Suppose, instead, it were Mild Month in the United States – that the Brewers Association promoted it like American Craft Beer Week. It wouldn’t be enough to suggest pub-goers drop by their local and try the regular Mild, because there’s something of a shortage. (If you look at comments from participants you’ll see finding Milds has been a challenge.)
It would mean brewing something new, and presenting it as special, which would draw attention to the style. Maybe brewers in a region would get together for mini-festivals. Since Mild truly shines when (properly) served on cask it would be another chance to break out the firkins.
We’d certainly expect American brewers to explore historical versions of this style. And that would be an opportunity for all sorts of fun.
In “Brew Your Own British Real Ale,” Graham Wheeler and Roger Protz write, “In the modern sense it means ‘mildly hopped,’ although in the old sense it meant not sour!” They explain:
The origins of the term Mild ale stem from the early days of commercial brewing. In those days many people did not feel that a beer had matured properly until it was beginning to turn sour, i.e. until an acetic acid taste was beginning to develop. However, the degree of acidity was a matter of individual taste and differences in personal preference were overcome by publicans supplying two grades of beer: Mild beer, which was a fresh immature ber; and Stale beer, which was the same stuff only it had been kept for up to a year and was beginning to turn sour. The customer mixed these in his tankard in appropriate quantities to give him the desired tang. Some moneyed people made a trade of buying mild and keeping it until it was sour and selling it to the publicans at a profit. Stale was therefore more expensive than Mild so many people drank mild on its own and this eventually came to dominate public taste.
They state that the Milds of 300 years ago were simply immature versions of the standard brown beers of the day. In 1805 a Mild would have had a gravity of 1.085, in 1871 it would have been 1.070 and in 1913 1.050. While we praise Mild as a lower alcohol session beer, they contend that Mild dropped to a gravity of 1.034 for a different reason: “Twentieth century greed.”
Think what American brewers might do with this information. Some would accept the challenge and stick to beers of 3.2% to 3.6% alcohol brimming with flavor. Others would create something more radical – and clearly not what CAMRA has in mind.
Guess you should be careful what you wish for.
– The solution to “saving” Mild probably doesn’t include giving it a new name, but it might help.
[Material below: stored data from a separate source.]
Relaxed point defects in Ca2Bi2Te5 (P-3m1)

Each is one defect in a periodic cell, named by the atoms that it adds and removes. Nearby atoms may have rearranged, and its site needn't be the most stable one. Unless it was free, the lattice is the bulk crystal's, which may come from another functional.

One Te vacancy (Bi14Ca14Te34), relaxed in r2SCAN+rVV10:
62
Lattice="-8.8748 -7.6858 0 19.9684 3.8429 0 8.8748 7.6858 17.8678" pbc="T T T"
Te -2.219 -3.843 0.002
Te 2.217 -3.847 0.008
Te 6.66 -3.843 0.008
Te -0.008 -0.008 0.005
Te 4.435 0.004 0.008
Te 8.872 0.011 0.005
Te 13.323 -0.003 0.005
Ca 11.094 -1.281 1.825
Ca -4.416 -5.127 1.859
Ca -0.008 -5.104 1.859
Ca 2.217 -1.29 1.851
Ca 6.649 -1.275 1.851
Ca 17.736 2.545 1.859
Ca 13.32 2.565 1.851
Te 4.437 -2.562 3.69
Te 8.874 -2.567 3.696
Te 2.223 1.283 3.696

As Tomme Arthur of Port/Lost Abbey points out in writing about his Dawn Patrol Dark Mild sounds so, well, mild.
– Last January a New York Times tasting panel picked Ellie’s Brown Ale from Avery Brewing in Colorado as their favorite when they evaluated brown ales. Avery is better known for its range of high alcohol and highly hopped beers, and those are still the ones selling the best despite the NYT publicity.
“One of our brewers suggested maybe we should change the name (from Ellie’s) to Extreme Mild,” brewery founder Adam Avery said.
A tasting note
So the point of The Session is we all taste around a central theme and write about what we taste, so I better give you a tasting note.
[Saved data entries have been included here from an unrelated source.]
Relaxed structures: MgTiAu4

In MgTiAu4, every Au atom was replaced by Cu or Ag. Each began in the structure of MgTiAu4, and the atoms and the lattice relaxed within its symmetry.

MgTiCu4 (Cmmm), relaxed in PBEsol:
{"group": "Cmmm", "cell": {"a": 4.402, "b": 8.084, "c": 4.418}, "sites": [["Cu", "4i", 0, 0.3299, 0], ["Cu", "4j", 0, 0.1731, 0.5], ["Mg", "2a", 0, 0, 0], ["Ti", "2c", 0, 0.5, 0.5]]}

MgTiCu4 (Cmmm), relaxed in r2SCAN+SOC:
{"group": "Cmmm", "cell": {"a": 4.411, "b": 8.153, "c": 4.427}, "sites": [["Cu", "4i", 0, 0.3294, 0], ["Cu", "4j", 0, 0.1729, 0.5], ["Mg", "2a", 0, 0, 0], ["Ti", "2c", 0, 0.5, 0.5]]}

MgTiCu4 (Cmmm), relaxed in HSE06:
{"group": "Cmmm", "cell": {"a": 4.452, "b": 8.187, "c": 4.476}, "sites": [["Cu", "4i", 0, 0.3306, 0], ["Cu", "4j", 0, 0.1722, 0.5], ["Mg", "2a", 0, 0, 0], ["Ti", "2c", 0, 0.5, 0.5]]}

MgTiCu4 (Cmmm), held on the lattice of MgTiAu4, relaxed in r2SCAN:
{"group": "Cmmm", "cell": {"a": 4.841, "b": 8.676, "c": 4.863}, "sites": [["Cu", "4i", 0, 0.3368, 0], ["Cu", "4j", 0, 0.1802, 0.5], ["Mg", "2a", 0, 0, 0], ["Ti", "2c", 0, 0.5, 0.5]]}

MgTiCu4 (Cmmm), held on the lattice of MgTiAu4, relaxed in PBEsol:
{"group": "Cmmm", "cell": {"a": 4.808, "b": 8.619, "c": 4.828}, "sites": [["Cu", "4i", 0, 0.3363, 0], ["Cu", "4j", 0, 0.1808, 0.5], ["Mg", "2a", 0, 0, 0], ["Ti", "2c", 0, 0.5, 0.5]]}

MgTiCu4 (Cmmm), held on the lattice of MgTiAu4, relaxed in r2SCAN+SOC:
{"group": "Cmmm", "cell": {"a": 4.83, "b": 8.649, "c": 4.851}, "sites": [["Cu", "4i", 0, 0.3365, 0], ["Cu", "4j", 0, 0.1795, 0.5], ["Mg", "2a", 0, 0, 0], ["Ti", "2c", 0, 0.5, 0.5]]}

MgTiCu4 (Cmmm), held on the lattice of MgTiAu4, relaxed in HSE06:
{"group": "Cmmm", "cell": {"a": 4.823, "b": 8.704, "c": 4.85}, "sites": [["Cu", "4i", 0, 0.3364, 0], ["Cu", "4j", 0, 0.1766, 0.5], ["Mg", "2a", 0, 0, 0], ["Ti", "2c", 0, 0.5, 0.5]]}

Like many I can’t stop by the corner store and pick up a proper Mild. So first I thought I’d go with Deschutes Buzzsaw Brown, because at 4.8% it is mild by American standards and because I like it. Then reading Wheeler and Protz convinced me to do something I think I promised not to when we started the Session – write about a homebrewed beer.
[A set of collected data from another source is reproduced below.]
Relaxed structures from a DFT study of a free-standing (010) film of 6 cation layers cut from polar orthorhombic (Pca21) Hf0.5Zr0.5O2; polar axis c, Hf and Zr in alternate planes, with 1 × (O replaced by NH) on each face per 27 Å² cell

They can include metastable forms, forms that only their symmetry keeps from distorting, and reference structures, such as a clean host or a free molecule. Many lattices were held, and may come from another functional. Learned potentials proposed many of the starting structures, and made any amorphous part.

A film (2 H, 6 Hf, 2 N, 22 O and 6 Zr atoms), relaxed in r2SCAN+rVV10:
38
Lattice="5.0614 0 0 -0.0189 5.2481 0 0 0 31.1" pbc="T T F"
H 4.853 3.607 6.987
N 4.894 3.633 8.007
O 2.326 1.05 8.284
Hf 1.049 4.951 9.096
Zr 3.618 2.33 9.218
O 4.884 0.919 10.092
O 2.427 3.871 10.123
O 4.91 3.533 10.552
O 2.478 1.284 10.92
Hf 1.299 2.737 11.726
Zr 3.757 5.039 11.652
O 3.002 3.375 12.696
O 0.553 4.596 12.652
O 0.465 1.883 13.319
O 3.093 0.675 13.44
Hf 1.246 0.157 14.367
Zr 3.749 2.445 14.387
O 5.041 3.853 15.354
O 2.472 4.023 15.353
O 5.05 1.229 15.747
O 2.482 1.399 15.748
Hf 1.236 2.781 16.733
Zr 3.74 5.069 16.713
O 3.084 3.299 17.66
O 0.456 4.507 17.782
O 3.012 0.751 18.405
O 0.563 1.972 18.448
Hf 1.309 0.113 19.374
Zr 3.766 2.415 19.448
O 2.469 3.908 20.181
O 4.92 0.909 20.549
O 2.437 1.247 20.977
O 4.875 3.544 21.007
Zr 3.609 4.955 21.882
Hf 1.059 2.328 22.003
O 2.317 3.675 22.817
N 4.904 1.01 23.093
H 4.863 0.983 24.113

A film (2 H, 6 Hf, 2 N, 22 O and 6 Zr atoms), relaxed in r2SCAN+rVV10:
38
Lattice="5.0614 0 0 -0.0189 5.2481 0 0 0 31.1" pbc="T T F"
H 4.859 3.646 7.003
N 4.899 3.669 8.023
O 2.334 1.078 8.295
Hf 1.057 4.985 9.115
Zr 3.625 2.36 9.229
O 4.896 0.956 10.119
O 2.427 3.887 10.133
O 4.909 3.566 10.562
O 2.481 1.294 10.929
Hf 1.289 2.744 11.731
Zr 3.757 5.055 11.668
O 2.99 3.386 12.702
O 0.544 4.592 12.677
O 0.452 1.874 13.311
O 3.075 0.679 13.456
Hf 1.247 0.155 14.386
Zr 3.737 2.449 14.388
O 5.028 3.846 15.341
O 2.479 4.023 15.391
O 5.04 1.24 15.726
O 2.489 1.413 15.788
Hf 1.206 2.813 16.718
Zr 3.766 5.109 16.755
O 0.547 4.534 17.707
O 2.986 3.301 17.753
O 0.468 1.833 18.388
O 3.08 0.571 18.497
Zr 3.839 2.547 19.377
Hf 1.246 0.231 19.469
O 5.038 3.962 20.225
O 2.363 1.752 20.518
O 4.992 1.369 20.988
O 2.357 4.346 21.01
Hf 1.125 2.902 21.846
Zr 3.654 0.255 22.061
O 4.9 4.161 22.848
N 2.386 1.648 23.077
H 2.356 1.697 24.097

A film (2 H, 6 Hf, 2 N, 22 O and 6 Zr atoms), relaxed in r2SCAN+rVV10:
38
Lattice="5.0614 0 0 -0.0189 5.2481 0 0 0 31.1" pbc="T T F"
H 2.349 4.347 7.016
N 2.377 4.296 8.036
O 4.908 1.559 8.264
Zr 3.644 2.901 9.051
Hf 1.133 0.3 9.265
O 2.359 1.749 10.095
O 4.984 4.012 10.126
O 2.356 4.404 10.597
O 5.042 1.357 10.887
Hf 1.237 2.872 11.641
Zr 3.838 5.186 11.74
O 3.081 3.197 12.602
O 0.47 4.475 12.725
O 3.007 0.674 13.379
O 0.574 1.921 13.403
Hf 1.223 0.197 14.403
Zr 3.767 2.489 14.352
O 2.483 4.032 15.347
O 5.015 3.87 15.358
O 5.025 1.246 15.743
O 2.492 1.408 15.753
Hf 1.213 2.821 16.697
Zr 3.757 5.113 16.749
O 2.998 3.297 17.722
O 0.565 4.545 17.698
O 0.479 1.851 18.376
O 3.09 0.572 18.499
Zr 3.848 2.561 19.361
Hf 1.247 0.248 19.459
O 5.033 3.98 20.214
O 2.366 1.779 20.503
O 4.994 1.387 20.974
O 2.35 4.372 21.006
Hf 1.125 2.922 21.835
Zr 3.656 0.275 22.05
O 4.9 4.181 22.837
N 2.388 1.67 23.064
H 2.358 1.721 24.084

Garden Variety Gruit is brewed in the manor of a gruit ale from the Middle Ages, when the church controlled the ingredients and brewers didn’t use hops. The recipe takes inspiration from Randy Mosher’s Radical Brewing, although true to the author’s wishes I didn’t follow his recipe by rote.
I used a little more lightly smoked malt than he suggested – and, by golly, Wheeler and Protz talk about smoked malt in early Milds – and the mix of spices was different since I walked around my yard and collected stuff I knew wouldn’t kill you. Even though I cut back on the cardamom it still dominates right now, and might forever. It adds an unfortunate astringent note, not totally unlike a badly hopped beer.
I figure if I keep bottles stored long enough that might fade. Probably about the time the beer (remember, hops are a preservative) starts to turn sour. Then I’ll have a Stale. Is that on The Session calendar?